Ottawa, December 18, 2018—Canada’s economy is facing headwinds on several fronts. Consumer spending will be restrained by a combination of weaker employment and wage growth, high debt loads, and rising interest rates. Meanwhile, the drop in oil prices and lack of pipeline capacity will continue to constrain investment in Canada’s energy sector. Government spending is also expected to slow due to rising fiscal deficits.

In all, The Conference Board of Canada expects Canada’s GDP to grow by 1.9 per cent in 2019, easing from an expected 2.1 per cent gain this year.

Chart showing Canada's GDP growth until 2020

“Canada’s economy is facing a few challenges heading into 2019. Consumer spending has been driving economic growth over the last several years, but Canadians are tightening their purse strings. Economic growth in 2019 will depend on improved business investment and a better performance from the non-energy trade sector,” said Matthew Stewart, Director, National Forecast, The Conference Board of Canada.


  • The Canadian economy is projected to grow by 1.9 per cent in 2019, easing from a 2.1 per cent pace this year.
  • Energy investment will remain weak due to a subdued outlook for oil prices. Meanwhile, energy exports are forecast to decline as weak investment and the Alberta government’s production cuts take their toll on future production.
  • Outside of the energy sector, business investment is expected to see a modest pickup but will continue to underperform compared to many of our trading partners.

Household spending is slowing due to several factors, including weaker job growth, rising interest rates and cooling home prices. While job growth has picked up in recent months, overall employment growth in 2018 was modest. A factor behind the sluggish employment growth has been rising retirements, as many baby boomers continue to exit the labour market. This has led to labour shortages across many industries in Canada with the unemployment rate hitting a record low of 5.6 per cent in November. Unfortunately, wage growth remains weak. But, given how tight labour markets are, wage growth should begin to pick up in 2019 as firms compete for a limited number of workers.

In addition to the weaker outlook for consumer spending, the collapse in oil price and pipeline capacity constraints are hitting Canada’s energy sector hard. Investment in the oil and gas industry in Alberta is expected to decline for a second year in a row in 2019—weak oil prices and the uncertainty associated with transportation bottlenecks and the provincial government’s mandated oil production cutbacks are hurting investment intentions. Despite Alberta’s ongoing struggles, overall investment in Canada’s energy sector will increase in 2019, thanks to the LNG Canada project and the Coastal GasLink pipeline, which will generate substantial investment in British Columbia.
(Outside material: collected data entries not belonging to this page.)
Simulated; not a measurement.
{"formula": "Na2Sr(CO3)2", "space_group": "R-3", "property": "Bader charges", "method": {"name": "r²SCAN, with Bader's analysis of the density", "program": "our DFT code", "known_error": "In our tests on over 100 crystals, our DFT code's and VASP's mean charges of an element differed by 0.01 e in the median, and by about 0.3 e at most, in perchlorates, where our DFT code's match a calculation with all the electrons."}, "notes": ["A Bader charge is not an oxidation state: in a salt it's usually smaller, and in an alloy it also counts how the atoms share the space.", "Our own script averages the atoms' charges, and gives any maximum of the density on a bond between two like atoms of a non-metal or metalloid to those atoms.", "The remaining notes are on the crystal's structure and ground state.", "The gap in r²SCAN is typically 20 to 30% too narrow, by our tests."], "values": {"mean_charges_e": {"Na": 0.89, "Sr": 1.69, "C": 2.35, "O": -1.36}, "mean_basin_volumes_Å3": {"Na": 8.5, "Sr": 17.7, "C": 3.3, "O": 16.7}}, "structure": {"cell": {"a": 5.106, "c": 18.775}, "sites": [["Na", "6c", 0, 0, 0.1847], ["Sr", "3a", 0, 0, 0], ["C", "6c", 0, 0, 0.4232], ["O", "18f", 0.0327, 0.2673, 0.5768]], "relaxed_in": "r²SCAN", "starting_structure": "a calculated one, made by putting other elements into a structure from the Materials Project or the Crystallography Open Database and relaxing it with the learned potential PET-OMat"}, "ground_state": {"method": "r²SCAN", "program": "our DFT code", "energy_above_hull_meV_per_atom": 37, "magnetic_order": "none"}, "run_times": {"this_property": ["Our DFT code, r²SCAN single point with Bader charges (11 atoms, 320 k-points): 20 s on 4 vCPUs (Intel Xeon)."]}}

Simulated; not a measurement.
{"series": "Adatoms on Co(0001) with Ga in a quarter of its top layer", "what_changes": "the adatom", "about": "These values are gathered from the members' own records, and the series may have further members that aren't given here. A pair of members is compared in the methods that have both. The methods disagree on it if two put it in opposite orders, each by more than any stated margin, and it's otherwise too close to tell if one is within that margin. Signs are counted likewise. A percentage is null where the mean size is within the margin. Agreement between methods doesn't show that they're right.", "quantities": [{"quantity": "barrier for hopping, in the easiest direction, in eV", "methods_and_checks": ["Plane-wave PAW in the DFT code. Sites and paths were searched on a learned potential that was corrected to each member's first method, and were converged in every semilocal one, while any hybrid's values are single points. A barrier for hopping is the highest saddle on the lowest route that was found from the adatom's lowest site to a copy of it, less that site's energy. On flat faces, mostly of metals, r²SCAN+rVV10's barriers have a median error of 28% against 84 measurements, which misses our mark of 20%. No strained, capped, alloyed or partly covered metal was among them."], "members": [{"member": "Cu", "RPBE": 0.332, "r²SCAN+rVV10": 0.367}, {"member": "Mo", "RPBE": 0.894, "r²SCAN+rVV10": 0.448}, {"member": "Ru", "RPBE": 0.603, "r²SCAN+rVV10": 0.654}], "agreement": {"margin": 0.02, "r²SCAN+rVV10 against RPBE": {"on_each_member's_sign": {"agree": 3, "disagree": 0}, "on_each_pair's_order": {"agree": 2, "disagree": 1}, "mean_difference": -0.12, "mean_absolute_difference_as_percent_of_the_mean_size": 29.1, "mean_absolute_difference_in_changes_between_members_as_percent_of_their_mean_size": 88.4}}}, {"quantity": "adsorption energy, in eV", "methods_and_checks": ["Plane-wave PAW in the DFT code. Sites and paths were searched on a learned potential that was corrected to each member's first method, and were converged in every semilocal one, while any hybrid's values are single points. An adsorption energy is from the clean slab and the free atom, and is negative where the atom binds. Against 26 measured adsorption energies of metal atoms, nearly all on metals, r²SCAN+rVV10's median error is 26% (0.53 eV; always guessing the measured median gives 15%), and it binds too strongly in 21. That misses our mark of 10%."], "members": [{"member": "Cu", "RPBE": -2.437, "r²SCAN+rVV10": -3.114}, {"member": "Mo", "RPBE": -3.218, "r²SCAN+rVV10": -2.788}, {"member": "Ru", "RPBE": -4.039, "r²SCAN+rVV10": -4.587}], "agreement": {"margin": 0.02, "r²SCAN+rVV10 against RPBE": {"on_each_member's_sign": {"agree": 3, "disagree": 0}, "on_each_pair's_order": {"agree": 2, "disagree": 1}, "mean_difference": -0.265, "mean_absolute_difference_as_percent_of_the_mean_size": 17.1, "mean_absolute_difference_in_changes_between_members_as_percent_of_their_mean_size": 69.1}}}, {"quantity": "barrier for exchange with a surface atom, in eV", "methods_and_checks": ["Plane-wave PAW in the DFT code. Sites and paths were searched on a learned potential that was corrected to each member's first method, and were converged in every semilocal one, while any hybrid's values are single points. In an exchange the adatom takes a surface atom's place, and that atom becomes the adatom. On flat faces, mostly of metals, r²SCAN+rVV10's barriers have a median error of 28% against 84 measurements, which misses our mark of 20%. No strained, capped, alloyed or partly covered metal was among them."], "members": [{"member": "Mo", "RPBE": 1.257, "r²SCAN+rVV10": 1.099}, {"member": "Ru", "RPBE": 1.131, "r²SCAN+rVV10": 1.235}], "agreement": {"margin": 0.02, "r²SCAN+rVV10 against RPBE": {"on_each_member's_sign": {"agree": 2, "disagree": 0}, "on_each_pair's_order": {"agree": 0, "disagree": 1}, "mean_difference": -0.027, "mean_absolute_difference_as_percent_of_the_mean_size": 11.0, "mean_absolute_difference_in_changes_between_members_as_percent_of_their_mean_size": 207.9}}}]}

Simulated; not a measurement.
{"material": "amorphous SiO₂/largely crystalline HfO₂ with an oxide layer of 50% Ba and 50% Dy", "family": "dipole layers between amorphous silica and largely crystalline hafnia", "design": {"dopant": "Dy", "codopant": "Ba", "share": 50}, "added_cations_1e14_per_cm2": {"Ba": 3.63, "Dy": 3.63}, "method": "Learned potentials made this structure. NEP89 quenched the two films, and PET-MAD relaxed them, and then, with every mass set to 25 u, melted the middle of the stack at 5000 K, held it at 3200 K for 4.5 ps, cooled it to 1400 K in 9 ps and then to 100 K, and relaxed it. r²SCAN in our DFT code at 500 eV (PAW, Γ point, dipole correction) then relaxed it for up to 12 steps, towards 0.12 eV/Å. Atoms tagged 0 stayed where the potentials put them, and those tagged 2 moved as one body. The undoped stacks' and crystalline oxides' values were calculated beforehand in our DFT code, with the same PAW files. A threshold shift is the vacuum step of a blank, which is the same stack with a layer of HfO₂, less this stack's. The learned potential is poor for open 4f shells, so it melted Y in place of Dy, and only the DFT relaxation tells the two apart. There Dy is trivalent, with its 4f electrons held in the core, so their levels are left out of the gap.", "check_against_measurements": "This method missed its check: for six elements, differences between mean shifts were 0.32 V off, where 0.25 was allowed and predicting no change gives 0.44. That supports a large change's direction, and not its size. The other quantities are unchecked. No measured shift was compared for Ba. Measured with Dy alone, in other stacks: about −0.25 V from a 1 nm cap, of which an unknown share reached the interface (Van Elshocht et al., Journal of Vacuum Science and Technology B 27, 209, 2009).", "limits": "There is no silicon channel, gate metal or fixed charge, and the layer was put at the interface by hand. The potentials have no explicit long-range electrostatics. PET-MAD's energies favour large dipoles more than r²SCAN's do, so it probably exaggerates differences between layers. The slab's free faces can set its gap. The melt's height is fixed by an assumed volume for each oxide, which the added thickness mostly repeats.", "note": "This is one small glass. Its step scatters from glass to glass by 0.6 to 1.2 V, depending on the layer, so only the mean of many is a prediction. A state's shares are as our DFT code divides it among the atoms, and another division would give other shares.", "caution": "Some of these results are doubtful; see the notes after them.", "zero_of_the_shifts": "The blank only adds HfO₂ to HfO₂, which should shift nothing, yet its vacuum step lies 0.26 ± 0.05 V from that of the stack with no layer, for an unknown cause. So the zero of these shifts is unsure by about that much, and those from the blank were mostly more negative than the measured ones.", "threshold_shift_of_all_cells_V": {"mean": -0.98, "standard_error": 0.08, "cells": 128, "mean_from_the_stack_with_no_layer": -0.715}, "r2SCAN": {"vacuum_step_hafnia_less_silica_eV": 0.345, "slab_gap_eV": 3.394, "highest_filled_state_shares": {"Si": 0.0, "O": 0.93, "Hf": 0.03, "Ba": 0.03, "Dy": 0.02}, "lowest_empty_state_shares": {"Si": 0.2, "O": 0.69, "Hf": 0.0, "Ba": 0.08, "Dy": 0.03}, "threshold_shift_V": -1.764, "largest_force_left_eV_per_angstrom": 0.107, "dopants": {"Ba": {"effective_coordination_number": 5.32, "oxygen_bond_angstrom": 2.663, "share_of_its_oxygens_on_Si": 0.61, "share_of_its_oxygens_on_Hf": 0.39}, "Dy": {"effective_coordination_number": 5.14, "oxygen_bond_angstrom": 2.255, "share_of_its_oxygens_on_Si": 0.3, "share_of_its_oxygens_on_Hf": 0.7}}, "Si_O_Si_bridges": 44, "oxygens_on_one_Si": 8, "O_O_bonds": 0}, "structure_from_the_learned_potentials": {"cell_angstrom": [10.5, 10.5, 30.0], "elements": "Si O O Si Si Si Si O O Si Si O Si O O O O O O Si O O Si O O O O Si O Si O Si O O O O O O Si O O O Si O Si O Si Si O Si O Si Si O O Si O O O O O O O Si O Si O O O O O O O O O Hf Hf Hf O O O Hf O Hf O Hf O Hf Hf Hf O O O Hf O O Hf Hf O O Hf Hf O O O Hf O O Hf O O Hf O O O O O Hf Hf O O Hf O O Hf O O Hf Hf O O O O O O O O O O O Hf O O O Ba Dy O O O Ba O Dy O Dy Dy O O Ba O O O Ba", "tags": "000110000011010101110110011001011111011101001111100011011110010010101010121212222212222122112112112121211122111211212122112212222111211211211122111111111111111111", "positions_angstrom": [[0.76, 0.581, 6.178], [4.452, 4.374, 8.344], [8.65, 3.185, 7.067], [3.69, 3.433, 12.583], [10.212, 4.884, 10.643], [4.683, 7.5, 6.878], [5.706, 1.906, 6.271], [0.191, 9.733, 6.885], [2.17, 0.05, 5.526], [8.631, 1.666, 6.478], [7.059, 7.093, 11.336], [6.164, 5.856, 11.771], [9.533, 9.768, 8.027], [2.085, 6.94, 14.513], [4.379, 6.017, 6.265], [1.184, 4.299, 10.958], [1.183, 1.844, 7.103], [1.578, 0.371, 11.002], [9.224, 4.339, 11.792], [9.034, 1.042, 13.584], [5.341, 3.475, 6.006], [5.546, 10.032, 9.621], [8.541, 7.019, 13.928], [3.704, 10.429, 7.781], [3.813, 7.754, 8.233], [4.081, 7.978, 10.738], [10.216, 6.498, 10.458], [9.352, 4.511, 7.671], [2.787, 3.875, 6.367], [1.803, 5.788, 13.474], [4.206, 8.718, 5.887], [9.56, 4.22, 13.398], [10.038, 10.04, 9.565], [5.09, 2.973, 13.212], [10.009, 0.173, 14.537], [4.218, 10.306, 11.898], [7.197, 1.58, 5.728], [6.403, 8.599, 11.59], [2.539, 4.364, 10.013], [8.387, 7.188, 12.279], [8.646, 0.603, 7.721], [3.755, 3.928, 11.02], [1.56, 3.396, 7.315], [2.054, 3.38, 8.86], [3.086, 7.431, 9.593], [3.078, 4.684, 13.442], [0.777, 7.541, 11.087], [3.059, 0.884, 11.307], [1.665, 8.154, 9.86], [7.62, 7.162, 8.026], [9.89, 1.242, 5.485], [4.726, 0.668, 8.811], [5.076, 9.215, 10.958], [2.886, 1.995, 12.483], [8.622, 8.436, 8.023], [0.028, 10.316, 11.088], [7.27, 6.869, 9.637], [3.836, 1.417, 9.962], [7.2, 7.434, 14.705], [9.582, 4.357, 9.267], [0.354, 4.46, 7.036], [0.199, 8.86, 11.846], [4.675, 0.869, 5.551], [4.265, 4.461, 6.72], [7.461, 0.719, 13.948], [3.661, 10.243, 6.156], [2.733, 5.887, 9.623], [8.454, 5.859, 7.442], [1.683, 6.664, 12.088], [5.608, 1.663, 7.888], [9.27, 2.691, 13.803], [6.298, 7.531, 7.139], [10.2, 3.274, 18.757], [6.562, 1.597, 24.513], [7.696, 8.651, 20.348], [5.124, 1.596, 22.987], [6.188, 1.643, 19.325], [10.38, 5.091, 22.983], [6.236, 10.345, 22.7], [9.007, 5.09, 24.451], [3.71, 6.851, 22.508], [10.374, 1.595, 22.984], [4.717, 3.144, 18.843], [5.122, 8.597, 22.993], [3.708, 10.349, 22.505], [7.71, 10.344, 24.085], [8.969, 3.336, 22.5], [3.427, 6.866, 20.404], [7.712, 6.843, 24.085], [7.713, 3.34, 24.083], [2.142, 6.922, 18.768], [7.268, 3.493, 19.146], [3.751, 8.601, 24.465], [1.043, 1.562, 18.926], [7.37, 6.347, 19.093], [8.962, 6.846, 22.5], [0.984, 8.62, 18.986], [3.482, 10.35, 20.445], [1.31, 8.596, 24.512], [9.771, 5.084, 20.764], [2.46, 6.846, 24.089], [8.943, 3.212, 20.32], [6.245, 3.344, 22.692], [4.906, 1.629, 20.93], [2.172, 3.339, 18.896], [3.452, 3.352, 20.46], [0.996, 3.343, 22.692], [6.568, 5.092, 24.513], [8.79, 10.346, 20.247], [2.308, 8.597, 20.608], [4.947, 9.056, 16.91], [2.461, 3.343, 24.086], [10.169, 10.352, 18.715], [10.154, 6.924, 18.721], [0.989, 6.845, 22.699], [4.831, 8.659, 20.832], [0.987, 10.346, 22.699], [8.876, 6.964, 20.273], [2.457, 10.347, 24.089], [9.003, 8.596, 24.455], [2.256, 10.264, 18.806], [3.386, 10.4, 16.88], [3.752, 1.596, 24.461], [3.718, 3.342, 22.504], [5.872, 5.044, 18.823], [6.237, 6.846, 22.701], [1.316, 5.093, 24.512], [10.374, 8.596, 22.985], [5.128, 5.093, 22.988], [1.652, 8.948, 16.802], [4.746, 6.8, 18.889], [10.181, 8.632, 20.757], [8.959, 10.346, 22.498], [4.902, 5.008, 20.776], [10.17, 1.57, 20.771], [6.563, 8.595, 24.515], [9.807, 7.78, 14.52], [2.34, 1.57, 20.579], [1.31, 1.599, 24.514], [2.28, 5.132, 20.523], [1.02, 5.116, 18.76], [7.653, 1.532, 20.697], [3.756, 5.094, 24.457], [9.002, 1.59, 24.458], [6.253, 4.084, 9.955], [1.154, 9.05, 14.711], [8.582, 5.306, 14.129], [4.601, 1.545, 16.119], [4.723, 0.19, 18.865], [3.5, 6.928, 16.579], [1.836, 4.924, 17.0], [3.355, 3.281, 17.026], [2.007, 1.538, 17.089], [5.038, 0.857, 14.195], [5.973, 8.694, 18.929], [3.209, 10.139, 14.819], [5.193, 4.864, 16.922], [8.164, 9.508, 16.073], [7.365, 0.094, 18.599], [9.536, 0.727, 11.989], [0.548, 4.776, 13.673], [5.96, 5.207, 14.454]]}, "structure_after_r2SCAN": {"cell_angstrom": [10.5, 10.5, 30.0], "elements": "Si O O Si Si Si Si O O Si Si O Si O O O O O O Si O O Si O O O O Si O Si O Si O O O O O O Si O O O Si O Si O Si Si O Si O Si Si O O Si O O O O O O O Si O Si O O O O O O O O O Hf Hf Hf O O O Hf O Hf O Hf O Hf Hf Hf O O O Hf O O Hf Hf O O Hf Hf O O O Hf O O Hf O O Hf O O O O O Hf Hf O O Hf O O Hf O O Hf Hf O O O O O O O O O O O Hf O O O Ba Dy O O O Ba O Dy O Dy Dy O O Ba O O O Ba", "tags": "000110000011010101110110011001011111011101001111100011011110010010101010121212222212222122112112112121211122111211212122112212222111211211211122111111111111111111", "positions_angstrom": [[0.76, 0.581, 6.178], [4.452, 4.374, 8.344], [8.65, 3.185, 7.067], [3.758, 3.467, 12.514], [10.266, 4.909, 10.615], [4.683, 7.5, 6.878], [5.706, 1.906, 6.271], [0.191, 9.733, 6.885], [2.17, 0.05, 5.526], [8.631, 1.666, 6.478], [7.096, 7.087, 11.334], [6.235, 5.823, 11.762], [9.533, 9.768, 8.027], [2.167, 7.028, 14.438], [4.379, 6.017, 6.265], [1.231, 4.318, 10.922], [1.183, 1.844, 7.103], [1.622, 0.369, 10.981], [9.314, 4.392, 11.8], [9.138, 1.103, 13.521], [5.341, 3.475, 6.006], [5.552, 10.026, 9.606], [8.617, 7.065, 13.898], [3.704, 10.429, 7.781], [3.813, 7.754, 8.233], [4.109, 7.959, 10.732], [10.264, 6.52, 10.4], [9.352, 4.511, 7.671], [2.787, 3.875, 6.367], [1.921, 5.827, 13.452], [4.206, 8.718, 5.887], [9.712, 4.263, 13.39], [10.064, 10.053, 9.543], [5.182, 2.934, 13.015], [10.126, 0.242, 14.448], [4.24, 10.322, 11.863], [7.197, 1.58, 5.728], [6.419, 8.588, 11.582], [2.581, 4.389, 9.968], [8.444, 7.199, 12.238], [8.646, 0.603, 7.721], [3.806, 3.988, 10.962], [1.56, 3.396, 7.315], [2.054, 3.38, 8.86], [3.093, 7.44, 9.593], [3.22, 4.737, 13.398], [0.803, 7.56, 11.073], [3.088, 0.914, 11.298], [1.695, 8.194, 9.856], [7.62, 7.162, 8.026], [9.89, 1.242, 5.485], [4.726, 0.668, 8.811], [5.093, 9.207, 10.95], [2.888, 2.07, 12.417], [8.622, 8.436, 8.023], [0.071, 10.334, 11.06], [7.273, 6.875, 9.627], [3.859, 1.445, 9.948], [7.247, 7.398, 14.649], [9.582, 4.357, 9.267], [0.354, 4.46, 7.036], [0.215, 8.88, 11.817], [4.675, 0.869, 5.551], [4.265, 4.461, 6.72], [7.567, 0.77, 13.854], [3.661, 10.243, 6.156], [2.7, 5.91, 9.549], [8.454, 5.859, 7.442], [1.718, 6.666, 12.046], [5.608, 1.663, 7.888], [9.35, 2.746, 13.777], [6.298, 7.531, 7.139], [10.413, 3.448, 18.537], [6.795, 1.772, 24.302], [7.929, 8.817, 20.108], [5.357, 1.771, 22.776], [6.414, 1.823, 19.131], [10.613, 5.267, 22.772], [6.47, 10.52, 22.489], [9.24, 5.265, 24.24], [3.944, 7.027, 22.296], [10.607, 1.771, 22.773], [4.93, 3.308, 18.638], [5.355, 8.772, 22.781], [3.942, 10.524, 22.293], [7.943, 10.52, 23.874], [9.202, 3.511, 22.288], [3.668, 7.046, 20.189], [7.945, 7.019, 23.874], [7.946, 3.516, 23.872], [2.403, 7.105, 18.542], [7.486, 3.663, 18.945], [3.984, 8.776, 24.254], [1.244, 1.736, 18.745], [7.618, 6.479, 18.91], [9.195, 7.021, 22.289], [1.213, 8.774, 18.802], [3.705, 10.525, 20.25], [1.543, 8.772, 24.301], [10.016, 5.252, 20.551], [2.693, 7.021, 23.878], [9.17, 3.393, 20.106], [6.478, 3.519, 22.48], [5.131, 1.798, 20.718], [2.377, 3.51, 18.695], [3.667, 3.522, 20.254], [1.229, 3.519, 22.481], [6.801, 5.267, 24.301], [9.017, 10.519, 20.043], [2.539, 8.763, 20.414], [5.233, 9.318, 16.632], [2.694, 3.519, 23.875], [10.39, 10.514, 18.512], [10.395, 7.081, 18.52], [1.222, 7.021, 22.488], [5.063, 8.841, 20.616], [1.22, 10.522, 22.487], [9.115, 7.125, 20.079], [2.69, 10.522, 23.878], [9.236, 8.771, 24.244], [2.468, 10.436, 18.622], [3.556, 10.578, 16.729], [3.986, 1.772, 24.25], [3.951, 3.518, 22.292], [6.095, 5.214, 18.644], [6.47, 7.022, 22.49], [1.549, 5.268, 24.301], [10.607, 8.772, 22.774], [5.362, 5.268, 22.777], [1.855, 9.084, 16.67], [5.002, 6.993, 18.664], [10.407, 8.8, 20.549], [9.192, 10.522, 22.287], [5.14, 5.184, 20.557], [10.399, 1.751, 20.545], [6.796, 8.77, 24.304], [9.862, 7.882, 14.458], [2.562, 1.745, 20.376], [1.543, 1.774, 24.302], [2.52, 5.315, 20.302], [1.262, 5.309, 18.542], [7.881, 1.705, 20.491], [3.989, 5.27, 24.246], [9.236, 1.766, 24.246], [6.296, 4.047, 9.986], [1.267, 9.132, 14.647], [8.789, 5.376, 14.13], [4.753, 1.714, 15.91], [4.935, 0.356, 18.654], [3.836, 7.124, 16.331], [2.076, 5.109, 16.784], [3.542, 3.456, 16.84], [2.207, 1.697, 16.893], [5.183, 0.844, 14.088], [6.193, 8.885, 18.748], [3.324, 10.231, 14.673], [5.387, 5.009, 16.746], [8.221, 9.582, 15.974], [7.583, 0.278, 18.393], [9.596, 0.798, 11.917], [0.72, 4.752, 13.653], [6.259, 4.952, 14.419]]}, "notes_on_the_results": {"known_limit": "Where our DFT code holds a lanthanide's 4f shell in the core, it uses pslibrary's PAW files with an added f projector. That projector was set by agreement with VASP, so a repeat in VASP isn't wholly independent. "}, "run_times": ["melt and quench of 2 cells with the learned potential PET-MAD, 64 runs (162 atoms): 2,044 to 5,319 s each on 4 vCPUs (AMD EPYC, Intel Xeon).", "r²SCAN relaxation in our DFT code, 128 runs (162 atoms): 120 to 1,355 s each on 16 vCPUs (AMD EPYC, Intel Xeon).", "HSE06 single point in our DFT code, 4 runs (162 atoms): 487 to 841 s each on 16 vCPUs (AMD EPYC)."]}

On a more positive note, non-energy investment should receive a lift from the signing of the new Canada-U.S.-Mexico agreement (CUSMA) and the new federal measures that allow for accelerated write-off of several types of investments. Assuming that the U.S. Congress passes the trade bill, some of the uncertainty that had restrained investment spending should be alleviated. The CUSMA should also help boost Canada’s export performance. A pickup in non-energy exports is forecast for 2019 but growth will be limited by weak investment and high capacity utilization rates in the manufacturing sector.

The Canadian Outlook is the Conference Board of Canada’s quarterly report, which examines the short-term economic forecast for Canada, including consumer expenditures, housing, government, non-energy business investment and trade.